What the task requires →
The response must consist of the lines below from the one with "Relaxed structures: IrRhZnAl" through the one with "Mg 0.903 5.597 12.437", exactly as they appear and with both ends kept.

Data section →
..........

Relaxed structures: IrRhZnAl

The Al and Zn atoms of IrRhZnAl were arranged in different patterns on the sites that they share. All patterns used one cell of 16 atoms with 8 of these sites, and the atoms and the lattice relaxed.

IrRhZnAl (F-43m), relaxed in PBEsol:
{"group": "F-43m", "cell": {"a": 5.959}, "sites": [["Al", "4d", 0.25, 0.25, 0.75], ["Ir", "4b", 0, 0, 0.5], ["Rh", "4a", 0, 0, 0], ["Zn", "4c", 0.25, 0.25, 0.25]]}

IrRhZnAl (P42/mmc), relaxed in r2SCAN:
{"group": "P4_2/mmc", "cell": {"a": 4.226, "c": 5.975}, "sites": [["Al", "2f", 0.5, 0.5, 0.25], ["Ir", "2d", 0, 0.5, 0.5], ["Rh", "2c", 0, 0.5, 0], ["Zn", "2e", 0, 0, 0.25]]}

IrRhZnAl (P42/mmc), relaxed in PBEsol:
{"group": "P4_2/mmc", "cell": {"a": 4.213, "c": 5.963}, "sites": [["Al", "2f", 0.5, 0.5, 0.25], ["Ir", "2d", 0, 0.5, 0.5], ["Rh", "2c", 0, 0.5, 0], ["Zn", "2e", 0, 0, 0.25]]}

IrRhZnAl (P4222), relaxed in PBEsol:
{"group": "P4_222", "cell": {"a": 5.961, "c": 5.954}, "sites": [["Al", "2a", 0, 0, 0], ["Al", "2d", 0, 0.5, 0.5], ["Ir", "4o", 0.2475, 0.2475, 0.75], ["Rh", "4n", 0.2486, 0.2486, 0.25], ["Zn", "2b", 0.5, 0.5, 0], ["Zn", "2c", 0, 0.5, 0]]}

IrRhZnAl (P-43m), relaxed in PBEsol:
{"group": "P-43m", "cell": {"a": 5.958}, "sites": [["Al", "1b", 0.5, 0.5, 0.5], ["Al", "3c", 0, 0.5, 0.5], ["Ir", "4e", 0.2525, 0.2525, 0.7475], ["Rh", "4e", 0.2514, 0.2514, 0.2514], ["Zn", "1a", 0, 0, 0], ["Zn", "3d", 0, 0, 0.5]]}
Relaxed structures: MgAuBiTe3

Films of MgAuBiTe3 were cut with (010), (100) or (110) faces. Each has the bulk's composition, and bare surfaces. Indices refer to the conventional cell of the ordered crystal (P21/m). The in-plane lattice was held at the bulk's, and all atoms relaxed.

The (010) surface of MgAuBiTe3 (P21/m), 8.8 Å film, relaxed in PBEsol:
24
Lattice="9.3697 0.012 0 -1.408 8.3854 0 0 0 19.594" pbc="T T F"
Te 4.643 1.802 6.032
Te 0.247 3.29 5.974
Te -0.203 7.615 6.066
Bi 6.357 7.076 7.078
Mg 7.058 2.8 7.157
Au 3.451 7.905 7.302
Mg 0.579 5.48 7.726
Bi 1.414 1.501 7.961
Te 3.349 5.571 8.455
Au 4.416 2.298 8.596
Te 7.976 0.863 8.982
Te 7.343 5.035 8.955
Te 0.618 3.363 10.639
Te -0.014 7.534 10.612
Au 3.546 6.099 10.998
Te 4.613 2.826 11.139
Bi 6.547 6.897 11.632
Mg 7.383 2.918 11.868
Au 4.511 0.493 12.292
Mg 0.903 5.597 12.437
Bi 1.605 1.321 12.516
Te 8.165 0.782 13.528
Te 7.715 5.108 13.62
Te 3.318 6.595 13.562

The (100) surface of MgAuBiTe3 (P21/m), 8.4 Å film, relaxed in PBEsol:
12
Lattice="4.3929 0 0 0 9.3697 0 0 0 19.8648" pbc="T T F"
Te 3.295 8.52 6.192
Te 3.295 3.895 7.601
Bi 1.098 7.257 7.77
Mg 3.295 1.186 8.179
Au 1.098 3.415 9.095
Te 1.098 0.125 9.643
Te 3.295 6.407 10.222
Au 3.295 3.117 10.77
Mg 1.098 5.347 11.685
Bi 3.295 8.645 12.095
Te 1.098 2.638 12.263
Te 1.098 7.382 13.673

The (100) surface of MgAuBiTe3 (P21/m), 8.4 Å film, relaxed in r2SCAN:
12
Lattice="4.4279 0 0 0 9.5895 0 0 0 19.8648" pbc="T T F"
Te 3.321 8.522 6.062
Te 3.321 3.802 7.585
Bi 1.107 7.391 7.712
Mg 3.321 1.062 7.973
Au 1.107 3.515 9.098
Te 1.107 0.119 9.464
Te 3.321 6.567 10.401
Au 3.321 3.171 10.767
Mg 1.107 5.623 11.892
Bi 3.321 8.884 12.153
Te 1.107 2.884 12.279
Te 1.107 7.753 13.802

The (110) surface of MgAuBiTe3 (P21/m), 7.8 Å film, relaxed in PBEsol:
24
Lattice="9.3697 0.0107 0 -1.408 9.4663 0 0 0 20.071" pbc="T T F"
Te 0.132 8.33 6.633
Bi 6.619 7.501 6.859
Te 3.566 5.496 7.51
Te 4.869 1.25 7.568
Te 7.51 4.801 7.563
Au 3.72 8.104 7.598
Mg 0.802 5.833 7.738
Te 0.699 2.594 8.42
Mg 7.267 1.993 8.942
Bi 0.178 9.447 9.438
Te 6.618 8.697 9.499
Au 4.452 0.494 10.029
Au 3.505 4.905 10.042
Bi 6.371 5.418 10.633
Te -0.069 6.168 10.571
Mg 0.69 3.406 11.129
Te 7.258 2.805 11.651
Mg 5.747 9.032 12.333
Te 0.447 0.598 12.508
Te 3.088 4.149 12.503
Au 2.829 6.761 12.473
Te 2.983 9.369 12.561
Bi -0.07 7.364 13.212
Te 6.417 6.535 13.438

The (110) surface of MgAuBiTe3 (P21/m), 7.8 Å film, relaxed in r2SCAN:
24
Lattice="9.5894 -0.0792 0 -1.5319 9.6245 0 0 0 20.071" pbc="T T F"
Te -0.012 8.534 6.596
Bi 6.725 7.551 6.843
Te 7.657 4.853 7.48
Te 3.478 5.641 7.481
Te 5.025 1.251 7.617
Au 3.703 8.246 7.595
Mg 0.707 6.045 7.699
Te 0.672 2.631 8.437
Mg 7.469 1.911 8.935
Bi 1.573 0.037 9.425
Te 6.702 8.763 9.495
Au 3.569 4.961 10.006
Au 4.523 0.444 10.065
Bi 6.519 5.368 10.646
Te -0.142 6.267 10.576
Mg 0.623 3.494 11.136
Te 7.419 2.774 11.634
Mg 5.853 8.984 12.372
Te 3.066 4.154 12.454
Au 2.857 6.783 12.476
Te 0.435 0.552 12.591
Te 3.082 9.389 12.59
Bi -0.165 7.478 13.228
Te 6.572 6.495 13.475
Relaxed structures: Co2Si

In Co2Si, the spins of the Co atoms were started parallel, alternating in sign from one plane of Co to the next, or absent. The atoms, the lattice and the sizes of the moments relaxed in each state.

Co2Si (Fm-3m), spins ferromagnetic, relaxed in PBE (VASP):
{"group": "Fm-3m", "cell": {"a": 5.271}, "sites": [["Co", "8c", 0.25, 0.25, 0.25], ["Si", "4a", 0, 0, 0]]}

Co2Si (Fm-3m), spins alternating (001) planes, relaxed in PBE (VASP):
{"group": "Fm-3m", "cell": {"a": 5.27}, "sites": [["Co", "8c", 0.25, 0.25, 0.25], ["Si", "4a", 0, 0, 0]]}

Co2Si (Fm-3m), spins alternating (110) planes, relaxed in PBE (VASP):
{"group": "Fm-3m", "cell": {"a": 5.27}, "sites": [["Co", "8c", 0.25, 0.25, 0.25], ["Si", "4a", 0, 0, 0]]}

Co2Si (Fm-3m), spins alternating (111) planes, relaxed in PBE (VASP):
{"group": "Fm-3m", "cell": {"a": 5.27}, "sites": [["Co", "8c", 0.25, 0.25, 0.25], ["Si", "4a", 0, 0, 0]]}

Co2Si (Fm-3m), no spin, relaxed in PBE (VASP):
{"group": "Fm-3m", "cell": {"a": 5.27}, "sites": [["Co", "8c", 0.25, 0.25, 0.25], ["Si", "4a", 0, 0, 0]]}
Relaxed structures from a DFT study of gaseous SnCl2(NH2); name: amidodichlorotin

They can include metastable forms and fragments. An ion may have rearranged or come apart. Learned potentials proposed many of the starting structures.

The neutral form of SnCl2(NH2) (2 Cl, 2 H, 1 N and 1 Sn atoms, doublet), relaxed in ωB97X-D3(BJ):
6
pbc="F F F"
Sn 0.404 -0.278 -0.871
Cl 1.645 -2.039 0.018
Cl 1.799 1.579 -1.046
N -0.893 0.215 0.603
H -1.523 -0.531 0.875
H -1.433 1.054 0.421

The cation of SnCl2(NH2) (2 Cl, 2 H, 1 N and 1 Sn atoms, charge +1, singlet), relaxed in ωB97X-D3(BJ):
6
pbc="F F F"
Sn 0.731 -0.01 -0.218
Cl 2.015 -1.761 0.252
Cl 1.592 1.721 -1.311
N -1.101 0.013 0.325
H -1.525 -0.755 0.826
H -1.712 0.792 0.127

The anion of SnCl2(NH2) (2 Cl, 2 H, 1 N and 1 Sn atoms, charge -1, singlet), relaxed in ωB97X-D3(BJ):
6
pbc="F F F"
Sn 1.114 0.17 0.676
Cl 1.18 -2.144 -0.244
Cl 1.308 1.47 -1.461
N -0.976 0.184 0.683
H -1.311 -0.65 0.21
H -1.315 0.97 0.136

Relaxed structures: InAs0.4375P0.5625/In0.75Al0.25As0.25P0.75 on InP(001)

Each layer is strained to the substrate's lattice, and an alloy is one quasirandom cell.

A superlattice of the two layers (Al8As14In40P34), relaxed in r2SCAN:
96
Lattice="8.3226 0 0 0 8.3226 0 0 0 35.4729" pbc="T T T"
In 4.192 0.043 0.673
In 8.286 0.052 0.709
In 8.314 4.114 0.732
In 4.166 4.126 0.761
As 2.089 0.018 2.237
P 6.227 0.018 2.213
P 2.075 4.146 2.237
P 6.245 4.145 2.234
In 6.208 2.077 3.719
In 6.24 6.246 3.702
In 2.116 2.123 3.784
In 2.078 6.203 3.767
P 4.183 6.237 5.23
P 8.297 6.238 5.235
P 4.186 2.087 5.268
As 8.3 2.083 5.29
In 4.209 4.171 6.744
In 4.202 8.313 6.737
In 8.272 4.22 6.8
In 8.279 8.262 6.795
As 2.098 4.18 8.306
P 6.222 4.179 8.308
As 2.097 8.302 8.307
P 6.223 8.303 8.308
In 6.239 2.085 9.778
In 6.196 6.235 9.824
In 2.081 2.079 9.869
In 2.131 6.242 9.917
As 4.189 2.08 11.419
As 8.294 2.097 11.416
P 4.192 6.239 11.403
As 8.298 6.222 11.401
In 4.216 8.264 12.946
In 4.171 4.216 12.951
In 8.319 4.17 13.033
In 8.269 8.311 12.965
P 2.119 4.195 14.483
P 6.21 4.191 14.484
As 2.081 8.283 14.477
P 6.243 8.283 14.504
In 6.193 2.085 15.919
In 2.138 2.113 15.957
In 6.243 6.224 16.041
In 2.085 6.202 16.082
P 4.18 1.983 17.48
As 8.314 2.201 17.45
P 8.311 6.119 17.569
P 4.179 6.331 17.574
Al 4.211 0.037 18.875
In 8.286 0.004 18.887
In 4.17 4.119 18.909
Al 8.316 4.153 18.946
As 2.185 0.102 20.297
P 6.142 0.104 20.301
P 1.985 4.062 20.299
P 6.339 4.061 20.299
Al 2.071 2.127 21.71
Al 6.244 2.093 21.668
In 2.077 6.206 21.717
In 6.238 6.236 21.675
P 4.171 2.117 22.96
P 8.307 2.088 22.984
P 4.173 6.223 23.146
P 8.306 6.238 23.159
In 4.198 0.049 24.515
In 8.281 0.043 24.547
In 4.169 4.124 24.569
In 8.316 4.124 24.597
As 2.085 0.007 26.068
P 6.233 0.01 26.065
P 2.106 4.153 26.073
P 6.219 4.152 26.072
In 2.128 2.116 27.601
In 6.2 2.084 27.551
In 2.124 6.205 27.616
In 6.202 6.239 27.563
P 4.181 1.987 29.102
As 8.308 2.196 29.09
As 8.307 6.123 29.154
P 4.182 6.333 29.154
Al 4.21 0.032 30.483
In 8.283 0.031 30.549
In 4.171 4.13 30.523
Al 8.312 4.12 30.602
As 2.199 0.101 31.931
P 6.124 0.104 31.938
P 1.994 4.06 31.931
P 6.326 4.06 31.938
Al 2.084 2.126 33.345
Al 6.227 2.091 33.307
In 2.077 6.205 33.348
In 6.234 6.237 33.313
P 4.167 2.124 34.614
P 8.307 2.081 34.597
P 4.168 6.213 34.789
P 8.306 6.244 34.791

..........

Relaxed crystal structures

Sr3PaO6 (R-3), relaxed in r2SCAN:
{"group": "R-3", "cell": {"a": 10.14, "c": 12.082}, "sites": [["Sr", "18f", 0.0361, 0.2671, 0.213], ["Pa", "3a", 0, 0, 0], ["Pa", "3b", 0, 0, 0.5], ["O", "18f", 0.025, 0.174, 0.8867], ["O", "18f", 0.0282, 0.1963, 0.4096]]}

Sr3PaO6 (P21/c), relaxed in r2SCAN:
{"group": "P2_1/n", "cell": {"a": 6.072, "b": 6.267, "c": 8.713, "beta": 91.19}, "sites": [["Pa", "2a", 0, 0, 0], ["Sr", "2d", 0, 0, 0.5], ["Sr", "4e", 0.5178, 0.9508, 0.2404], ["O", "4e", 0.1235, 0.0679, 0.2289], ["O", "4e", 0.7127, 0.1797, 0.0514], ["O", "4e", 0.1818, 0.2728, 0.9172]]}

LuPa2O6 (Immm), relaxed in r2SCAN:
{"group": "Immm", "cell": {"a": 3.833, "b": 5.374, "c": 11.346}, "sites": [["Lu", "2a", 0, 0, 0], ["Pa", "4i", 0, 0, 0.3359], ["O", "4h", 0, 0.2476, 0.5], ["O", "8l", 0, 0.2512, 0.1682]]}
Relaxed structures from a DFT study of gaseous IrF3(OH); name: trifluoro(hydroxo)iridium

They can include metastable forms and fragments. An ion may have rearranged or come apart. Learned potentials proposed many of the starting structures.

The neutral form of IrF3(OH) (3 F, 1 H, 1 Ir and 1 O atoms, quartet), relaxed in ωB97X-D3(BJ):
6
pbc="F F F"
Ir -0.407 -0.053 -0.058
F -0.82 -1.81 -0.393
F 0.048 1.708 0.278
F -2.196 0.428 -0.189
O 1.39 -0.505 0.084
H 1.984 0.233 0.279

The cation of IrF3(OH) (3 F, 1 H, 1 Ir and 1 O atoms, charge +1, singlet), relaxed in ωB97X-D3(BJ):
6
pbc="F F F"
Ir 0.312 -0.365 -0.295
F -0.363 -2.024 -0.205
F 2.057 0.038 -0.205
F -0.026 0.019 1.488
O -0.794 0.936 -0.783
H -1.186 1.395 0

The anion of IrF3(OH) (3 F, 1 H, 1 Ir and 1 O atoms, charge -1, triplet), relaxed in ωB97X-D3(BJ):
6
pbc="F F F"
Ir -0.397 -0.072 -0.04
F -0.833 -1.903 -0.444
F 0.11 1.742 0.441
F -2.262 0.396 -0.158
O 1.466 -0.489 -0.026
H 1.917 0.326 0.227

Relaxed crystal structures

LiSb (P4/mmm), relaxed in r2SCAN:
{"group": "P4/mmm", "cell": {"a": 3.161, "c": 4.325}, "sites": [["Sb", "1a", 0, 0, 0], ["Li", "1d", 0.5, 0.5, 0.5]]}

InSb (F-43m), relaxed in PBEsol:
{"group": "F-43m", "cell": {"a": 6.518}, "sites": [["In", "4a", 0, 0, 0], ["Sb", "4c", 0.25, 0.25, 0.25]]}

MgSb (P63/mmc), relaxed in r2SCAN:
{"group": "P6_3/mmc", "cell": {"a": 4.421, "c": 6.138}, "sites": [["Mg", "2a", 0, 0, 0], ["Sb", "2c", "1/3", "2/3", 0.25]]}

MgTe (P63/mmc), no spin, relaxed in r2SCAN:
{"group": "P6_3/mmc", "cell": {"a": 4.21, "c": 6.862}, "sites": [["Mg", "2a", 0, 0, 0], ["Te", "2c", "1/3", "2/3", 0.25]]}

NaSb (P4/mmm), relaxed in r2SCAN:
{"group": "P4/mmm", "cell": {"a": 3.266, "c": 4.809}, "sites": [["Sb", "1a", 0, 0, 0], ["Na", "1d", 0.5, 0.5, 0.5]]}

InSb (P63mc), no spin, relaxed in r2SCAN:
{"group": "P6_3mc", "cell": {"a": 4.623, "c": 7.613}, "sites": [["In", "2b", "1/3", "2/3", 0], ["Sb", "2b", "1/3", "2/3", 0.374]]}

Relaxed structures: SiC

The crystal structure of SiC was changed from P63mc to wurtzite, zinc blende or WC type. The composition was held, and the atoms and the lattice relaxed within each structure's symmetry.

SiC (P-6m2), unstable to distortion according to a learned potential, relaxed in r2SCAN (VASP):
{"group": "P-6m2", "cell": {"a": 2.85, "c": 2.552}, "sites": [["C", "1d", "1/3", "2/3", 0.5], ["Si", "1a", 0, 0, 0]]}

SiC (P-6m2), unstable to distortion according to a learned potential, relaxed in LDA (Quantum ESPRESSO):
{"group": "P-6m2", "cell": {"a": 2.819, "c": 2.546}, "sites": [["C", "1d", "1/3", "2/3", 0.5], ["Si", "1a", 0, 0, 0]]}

..........

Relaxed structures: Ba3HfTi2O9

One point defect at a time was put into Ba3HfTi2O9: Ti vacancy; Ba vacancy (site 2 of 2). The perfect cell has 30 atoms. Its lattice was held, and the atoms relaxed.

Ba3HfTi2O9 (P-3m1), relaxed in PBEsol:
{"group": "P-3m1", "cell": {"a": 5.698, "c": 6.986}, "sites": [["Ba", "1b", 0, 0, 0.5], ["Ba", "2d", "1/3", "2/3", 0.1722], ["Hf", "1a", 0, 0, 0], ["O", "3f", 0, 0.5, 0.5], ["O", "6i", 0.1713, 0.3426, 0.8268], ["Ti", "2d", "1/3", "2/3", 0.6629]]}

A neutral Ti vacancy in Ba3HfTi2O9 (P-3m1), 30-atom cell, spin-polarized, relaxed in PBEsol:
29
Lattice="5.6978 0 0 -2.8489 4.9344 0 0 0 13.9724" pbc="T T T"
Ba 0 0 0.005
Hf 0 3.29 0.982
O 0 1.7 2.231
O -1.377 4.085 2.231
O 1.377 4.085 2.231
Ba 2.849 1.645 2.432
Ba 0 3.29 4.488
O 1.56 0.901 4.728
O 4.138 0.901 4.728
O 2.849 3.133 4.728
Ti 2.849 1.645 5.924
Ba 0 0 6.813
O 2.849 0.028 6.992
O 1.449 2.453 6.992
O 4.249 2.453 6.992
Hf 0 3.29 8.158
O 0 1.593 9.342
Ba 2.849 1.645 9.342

..........

Expected answer →
Relaxed structures: IrRhZnAl

The Al and Zn atoms of IrRhZnAl were arranged in different patterns on the sites that they share. All patterns used one cell of 16 atoms with 8 of these sites, and the atoms and the lattice relaxed.

IrRhZnAl (F-43m), relaxed in PBEsol:
{"group": "F-43m", "cell": {"a": 5.959}, "sites": [["Al", "4d", 0.25, 0.25, 0.75], ["Ir", "4b", 0, 0, 0.5], ["Rh", "4a", 0, 0, 0], ["Zn", "4c", 0.25, 0.25, 0.25]]}

IrRhZnAl (P42/mmc), relaxed in r2SCAN:
{"group": "P4_2/mmc", "cell": {"a": 4.226, "c": 5.975}, "sites": [["Al", "2f", 0.5, 0.5, 0.25], ["Ir", "2d", 0, 0.5, 0.5], ["Rh", "2c", 0, 0.5, 0], ["Zn", "2e", 0, 0, 0.25]]}

IrRhZnAl (P42/mmc), relaxed in PBEsol:
{"group": "P4_2/mmc", "cell": {"a": 4.213, "c": 5.963}, "sites": [["Al", "2f", 0.5, 0.5, 0.25], ["Ir", "2d", 0, 0.5, 0.5], ["Rh", "2c", 0, 0.5, 0], ["Zn", "2e", 0, 0, 0.25]]}

IrRhZnAl (P4222), relaxed in PBEsol:
{"group": "P4_222", "cell": {"a": 5.961, "c": 5.954}, "sites": [["Al", "2a", 0, 0, 0], ["Al", "2d", 0, 0.5, 0.5], ["Ir", "4o", 0.2475, 0.2475, 0.75], ["Rh", "4n", 0.2486, 0.2486, 0.25], ["Zn", "2b", 0.5, 0.5, 0], ["Zn", "2c", 0, 0.5, 0]]}

IrRhZnAl (P-43m), relaxed in PBEsol:
{"group": "P-43m", "cell": {"a": 5.958}, "sites": [["Al", "1b", 0.5, 0.5, 0.5], ["Al", "3c", 0, 0.5, 0.5], ["Ir", "4e", 0.2525, 0.2525, 0.7475], ["Rh", "4e", 0.2514, 0.2514, 0.2514], ["Zn", "1a", 0, 0, 0], ["Zn", "3d", 0, 0, 0.5]]}
Relaxed structures: MgAuBiTe3

Films of MgAuBiTe3 were cut with (010), (100) or (110) faces. Each has the bulk's composition, and bare surfaces. Indices refer to the conventional cell of the ordered crystal (P21/m). The in-plane lattice was held at the bulk's, and all atoms relaxed.

The (010) surface of MgAuBiTe3 (P21/m), 8.8 Å film, relaxed in PBEsol:
24
Lattice="9.3697 0.012 0 -1.408 8.3854 0 0 0 19.594" pbc="T T F"
Te 4.643 1.802 6.032
Te 0.247 3.29 5.974
Te -0.203 7.615 6.066
Bi 6.357 7.076 7.078
Mg 7.058 2.8 7.157
Au 3.451 7.905 7.302
Mg 0.579 5.48 7.726
Bi 1.414 1.501 7.961
Te 3.349 5.571 8.455
Au 4.416 2.298 8.596
Te 7.976 0.863 8.982
Te 7.343 5.035 8.955
Te 0.618 3.363 10.639
Te -0.014 7.534 10.612
Au 3.546 6.099 10.998
Te 4.613 2.826 11.139
Bi 6.547 6.897 11.632
Mg 7.383 2.918 11.868
Au 4.511 0.493 12.292
Mg 0.903 5.597 12.437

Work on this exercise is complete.